Current through Register Vol. 46, No. 45, November 2, 2024
Section 112.7 - Optional modifications for depreciation

Tax Law, § 612(g)

(a)General.
(1) For taxable years beginning on or after January 1, 1964, a taxpayer is provided an option to subtract from Federal adjusted gross income an amount not to exceed twice the amount of Federal depreciation on certain newly acquired depreciable property (optional depreciation). See section 112.3(k) of this section for the applicable subtraction modification.
(2) Property which qualifies for the modification with respect to optional depreciation is described in section 612 (g)(3) and (4) of the Tax Law. This modification is allowed only upon condition that any depreciation or amortization allowed with respect to the same property in determining Federal adjusted gross income for a taxable year is added to Federal adjusted gross income (see section 112.2[f] of this Part) for such taxable year. The total of all modifications under this section in any taxable year or years with respect to any property described in section 612 (g)(3) of the Tax Law must not exceed its cost or other basis and, with respect to property described in section 612 (g)(4) of the Tax Law which is used in a business carried on both within and without New York State, must not exceed its cost or other basis multiplied by a percentage of the excess of the taxpayer's business income over its business deductions which is allocated to New York State for the first year such modification is made. Such percentage shall be determined in accordance with the rules provided in section 132.15 of this Title.
(b)Adjustment of basis upon sale or other disposition.
(1) In any taxable year when property, with respect to which an optional modification for depreciation has been allowed, is sold or otherwise disposed of, the basis of such property must be adjusted to reflect such modification and, if the basis as so adjusted is lower than the adjusted basis of the same property for Federal income tax purposes, there must be added to the taxpayer's Federal adjusted gross income the amount of the difference between such adjusted bases (see section 112.2[f] of this Part). For purposes of this subdivision, the New York State basis of property is the Federal original cost or other basis less the aggregate of the amounts allowed as optional depreciation of qualifying for all taxable years from the year of acquisition to and including the year of sale or other disposition.
(2) A sale or disposition of qualifying property includes any transfer or exchange without regard to whether gain or loss from the transaction is recognized for Federal income taxes purposes.
(c)Carryover of unused modifications.

If the optional modification for depreciation allowable for any taxable year exceeds the taxpayer's New York adjusted gross income, determined without the allowance of such modification, the excess may be carried over to the following taxable year or years, and may be subtracted from such taxpayer's Federal adjusted gross income (see section 112.3[k] of this Part) for such year or years.
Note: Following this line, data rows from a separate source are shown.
Computed values

Compound & Space group & Theory & Lattice constant a [Å] & Lattice constant c [Å] & Density [g/cm³] & Mean distance to the nearest neighbour [Å] \\
\hline
Ni$_6$In$_2$BiSb & P$\bar{6}$m2 & r2SCAN & 4.205 & 10.34 & 9.575 & 2.506 \\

DFT-HSE06 predicts that a C_{O}-v_{O} pair in monoclinic zirconium(IV) oxide (P21/c, No. 14) (remark: shallow levels aren't counted) has a lowest stable charge state of -2 e. DFT-r2SCAN predicts that the (010) surface of Ba8Ni6N7 (C2/c) (ending in 2 Ba over 2 N) has a mean in-plane tensile surface stress of 0.6 N/m. DFT-r2SCAN gives a (-111)-oriented triclinic CuB2S4O16 surface (P-1, No. 2) (a half layer of O termination above 2 O, B, O, a half layer of O and O, from the bulk band edges) an electron affinity (EA) of 7.07 eV. DFT-r2SCAN gives a (10-11)-oriented hexagonal AuNbS2 surface (P-6m2, No. 187) (Nb termination above S) an E_vac − EF of 3.83 eV. r2SCAN+U gives a chemically disordered alloy of Zn0.25Mn0.75V2O4 (I41/a, No. 88) an average magnitude of the local Mn spin moment (atomic spheres) of 4.02 μB and an average magnitude of the local V spin moment (atomic spheres) of 1.51 μB. DFT-HSE06 predicts that Mg on La's site in tetragonal LaOF (P4/nmm) (remark: further charges may be stable) has an ε(-1/0) − Ev of 0.79 eV and an Ec − ε(-1/0) of 5.58 eV. r2SCAN+rVV10 with HSE06 band edges gives interstitial Te in HgZn2Te3 (Cc) an ε(+1/+2) − Ev of 0.11 eV, an Ec − ε(+1/+2) of 1.33 eV, an ε(0/+1) − Ev of 0.28 eV and an Ec − ε(0/+1) of 1.16 eV. r2SCAN with HSE06 band edges predicts that the point defect Si_{Sb} in wurtzite-derived Mg2SbN3 (Cmc21, No. 36) has a no. of unpaired e⁻ (charge +2) of 1, a no. of unpaired e⁻ (charge +1) of 0.00, a no. of unpaired e⁻ (charge 0) of 1 and a no. of unpaired e⁻ (charge -1) of 0.00. r2SCAN+rVV10 gives a chemically disordered alloy of Mo0.95Zr0.05Se2 (R3m, No. 160) an alloy mixing energy E_mix of 15.1 meV atom⁻¹, a regular-solution interaction parameter of 0.952 eV per shared site, a net spin moment ms of 0.00 μB/atom, a ρ of 6.77 g/cm3 and an excess volume relative to Vegard's law of -0.7 %. DFT-HSE06 gives a (101)-oriented chalcopyrite BeSnAs2 surface (I-42d, No. 122) (Sn termination above As, from the bulk band edges) an ionisation energy of 5.19 eV. r2SCAN+U predicts that the (001) face of monoclinic barium chromate(V) (C2, No. 5) (Ba termination above 3 O, from the bulk band edges) has an ionisation energy of 2.39 eV. DFT-r2SCAN gives a (102)-oriented tetragonal Cu2InGaSe4 surface (I-4, No. 82) (a half layer of Se termination above Cu2InGaSe2) an E_vac − EF of 4.87 eV. r2SCAN+rVV10 with HSE06 band edges gives Tl on S's site in Tl2SiS3 (P-1) (site 2i at 0.13 0.51 0.23) (remark: further charges may be stable) an ε(+2/+3) − Ev of 0.72 eV, an Ec − ε(+2/+3) of 1.92 eV, an ε(+1/+2) − Ev of 0.76 eV, an Ec − ε(+1/+2) of 1.88 eV, an ε(0/+1) − Ev of 1.87 eV and an Ec − ε(0/+1) of 0.77 eV. DFT-r2SCAN gives a random alloy of Zr5Ge2.25Pt0.75 (P63/mcm) a mean atomic volume of 20.0 Å³/atom. r2SCAN with HSE06 band edges predicts that the point defect F_{S} in orthorhombic KBi2CuS4 (Cmc21, No. 36) (Wyckoff position 4a at (0, 0.43, 0.01), chemical potentials most favourable to the defect) has an E_f(q = +1, EF = E_VBM) of -0.12 eV, an E_f(q = -1, EF = E_VBM) of 2.59 eV, an E_f(q = -2, EF = E_VBM) of 3.94 eV and an E_f(q = -3, EF = E_VBM) of 5.10 eV. DFT-HSE06 predicts that a (110)-oriented κ-aluminium trifluoride surface (2 F (out of 3 F) termination above F (out of 3 F) and Al2F2, from the bulk band edges) has an ionisation energy of 14.39 eV.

B2GP-PLYP-D3(BJ)//ωB97X-D3(BJ) run on the gas-phase dissociative electron attachment e⁻ + NBr2 → NBr + Br⁻ (remark: not checked against measurements) finished: 0 K thermochemical threshold energy = -1.72 eV
ωB97M-V//ωB97X-D3(BJ) run on gas-phase negative ion formation via e⁻ + CH3CHFCH3 → CH3CFCH3 + H⁻, parent molecule: 2-fluoropropane (remark: not checked against measurements) finished: 0 K thermochemical threshold energy = 3.36 eV
CCSD(T)//ωB97X-D3(BJ) run on gas-phase dissociative ionization e⁻ + nBu → nPr⁺ (rearranged) + CH2 + 2 e⁻, parent molecule: butyl radical (remark: not checked against measurements) finished: 0 K thermochemical threshold energy = 11.44 eV
PBE0-D3(BJ)//ωB97X-D3(BJ) run on gas-phase dissociative ionization e⁻ + BH3(OMe2) → BH2(OMe2) + H⁺ + 2 e⁻ (remark: not checked against measurements) finished: 0 K thermochemical threshold energy = 17.81 eV
CCSD(T)//ωB97X-D3(BJ) run on gas-phase DEA reaction InClI + e⁻ → InI⁻ + Cl (remark: not checked against measurements) finished: 0 K thermochemical threshold energy = 1.27 eV
r2SCAN-D4//ωB97X-D3(BJ) run on the gas-phase dissociative electron attachment e⁻ + ZrI3 → ZrI2 + I⁻ (remark: not checked against measurements) finished: 0 K thermochemical threshold energy = 0.73 eV
ωB97M-V//ωB97X-D3(BJ) run on gas-phase DEA reaction SbFCl + e⁻ → SbF⁻ + Cl (remark: not checked against measurements) finished: 0 K thermochemical threshold energy = 2.03 eV
r2SCAN-D4//ωB97X-D3(BJ) run on production of CF3⁻ plus As(CF3)2 by dissociative attachment of a free electron to vapor-phase As(CF3)3 (remark: not checked against measurements) finished: 0 K thermochemical threshold energy = 0.96 eV
PBE0-D3(BJ)//ωB97X-D3(BJ) run on gas-phase dissociative electron attachment e⁻ + Mg(NH2)(NEtMe) → Mg(NEtMe) + NH2⁻ (remark: not checked against measurements) finished: 0 K thermochemical threshold energy = 2.86 eV
PBE0-D3(BJ)//ωB97X-D3(BJ) run on O⁻ + AsF3⁺ ion-pair channel of gas-phase AsOF3 under electron impact (remark: not checked against measurements) finished: 0 K thermochemical threshold energy = 13.51 eV
ωB97M-V//ωB97X-D3(BJ) run on the gas-phase ion-pair formation e⁻ + Co(CO)(NO)(CNMe) → Co(CO)(CNMe)⁺ + NO⁻ + e⁻, CNMe: methyl isocyanide (remark: not checked against measurements; spin-contaminated) finished: 0 K thermochemical threshold energy = 7.06 eV
PBE0-D3(BJ)//ωB97X-D3(BJ) run on gas-phase dissociative electron attachment e⁻ + BH2(OEt) → BH2 + OEt⁻ (remark: not checked against measurements) finished: 0 K thermochemical threshold energy = 4.31 eV
B2GP-PLYP-D3(BJ)//ωB97X-D3(BJ) run on gas-phase dissociative ionization e⁻ + BMe(NMe2)2 → B(NMe2)2⁺ + CH3 + 2 e⁻ (remark: not checked against measurements) finished: 0 K thermochemical threshold energy = 9.02 eV
r2SCAN-D4//ωB97X-D3(BJ) run on gas-phase electron-impact dissociative ionization CF3CH2CHF2 + e⁻ → CHF2⁺ + CF3CH2 + 2e⁻, parent molecule: 1,1,1,3,3-pentafluoropropane finished: 0 K thermochemical threshold energy = 12.50 eV
ωB97M-V//ωB97X-D3(BJ) run on electron-impact ion-pair formation from gas-phase In(SiH3) giving In⁺ + SiH3⁻ (remark: not checked against measurements) finished: 0 K thermochemical threshold energy = 6.38 eV
ωB97M-V//ωB97X-D3(BJ) run on the gas-phase dissociative electron attachment e⁻ + ZnMe(OSiMe3) → Zn(OSiMe3)⁻ + CH3 (remark: not checked against measurements) finished: 0 K thermochemical threshold energy = 1.33 eV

Computed values

Formula  Symmetry  System  Functional  Remark  Result
HF with O=C(O)CC(F)(F)F at 230 °C and 15000 Pa  -  -  B3LYP-D3(BJ) saddle energies with OrbMol vibrations in Eyring rates  the pressure is the additive's, beside 1,000 Pa of HF  additive-assisted fraction of nitride ER 0.96; log₁₀(selectivity for nitride) 4.49
LaWN3  Pna2_1  (010) surface  r2SCAN+rVV10  -  VBM depth below vacuum 5.30 eV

Computed values

DFT (PBEsol) predicts that rhombohedral Zn4SnSSe4 (R3m, No. 160) has a formation energy of -0.56 eV/atom.
BEEF-vdW predicts that monoclinic In4AsPSb2 (Cm, No. 8) has a transverse speed of sound in a polycrystal of 2.049 km/s and an elastic Debye temperature of 212.4 K.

First-principles data

## C3FLi3Mn2O9 [Cc]
r²SCAN+U results
bulk modulus: 68 GPa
Computed values

compound, case, functional, remark, isotropic ¹²⁵Te hyperfine coupling a [MHz], axial ¹²⁵Te hyperfine coupling b (A∥ = a + 2b) [MHz]
Si, "Te_Si–V_Si, charge +1, spin 1/2, about Cs symmetry, nucleus: Te with 3 Si at 2.59 to 2.60 Å, part of the defect, 3.74 Å from the atom with the most spin", DD-PBE0 on HSE06 geometries, the isotropic part lacks core polarization, -132, 4.54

Simulation summary

PET-OMat-S (machine-learned potential) run on Pt2IBr3 (P1) finished: polycrystalline transverse sound velocity = 0.661 km s⁻¹, θ_D^el = 66.20 K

Formula  Symmetry  System  Method  Remark  Result
Li2SnSSe2  Imm2  -  DFT-r2SCAN  -  hole effective mass mh* harmonically averaged over directions 0.947 m_0
MgCdPt2In2  P-4m2  under biaxial strain of +2% in the (001) plane, other dimensions fixed  HSEsol  -  DOS within ~0.2 eV of EF 0.395 states/eV per atom; ⟨σ∥⟩ (tension positive) 3.860 GPa
Cd5S2Se3  R3m  biaxial ε∥ = -0.5%, (0001) plane  Stillinger-Weber (force field)  without LO-TO splitting  highest optical phonon frequency at Γ 369 1/cm
Ti4Cu3Hg  I4/mmm  -  MACE-MPA-0 (machine-learned potential)  -  modulus of rigidity (Hill average) 35.62 GPa; Hill Young's modulus EH 96.79 GPa; max. Γ phonon freq. (computed cell) 276.9 1/cm; energy of mixing ΔE_mix (reference states: TiHg and TiCu, both in space group P4/mmm) 37.33 meV/atom; ν (Hill average) 0.359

Where a carryover under this provision is claimed, complete details of the computation of the carryover must be submitted with the taxpayer' s New York State personal income tax return.

(d)Rules for making election.
(1) An election to modify Federal adjusted gross income for optional depreciation must be made by filing with the New York State personal income tax return or returns in which such modification is claimed, a statement evidencing such election and containing complete details of the qualifying property involved and the computation of the related modification. (Such statement and information must be submitted on form IT-211, New York State Special Depreciation Schedule.)
(2) An election made with respect to a specific item of property is binding for all subsequent taxable years unless the Department of Taxation and Finance consents to a change with respect thereto upon such terms and conditions as it may fix.
(3) An election with respect to qualifying property of a partnership must be made by the partnership and will apply to all partnership members. An election with respect to qualifying property of an estate or trust must be made by the fiduciary and will be binding on all beneficiaries of the estate and trust.
(4) Where a taxpayer elects to claim the investment credit or the retail enterprise credit allowable under section 606 (a) of the Tax Law (see section 106.1 of this Title), such taxpayer may not make the subtraction modification referred to in this subdivision (see section 606[a][3] of the Tax Law).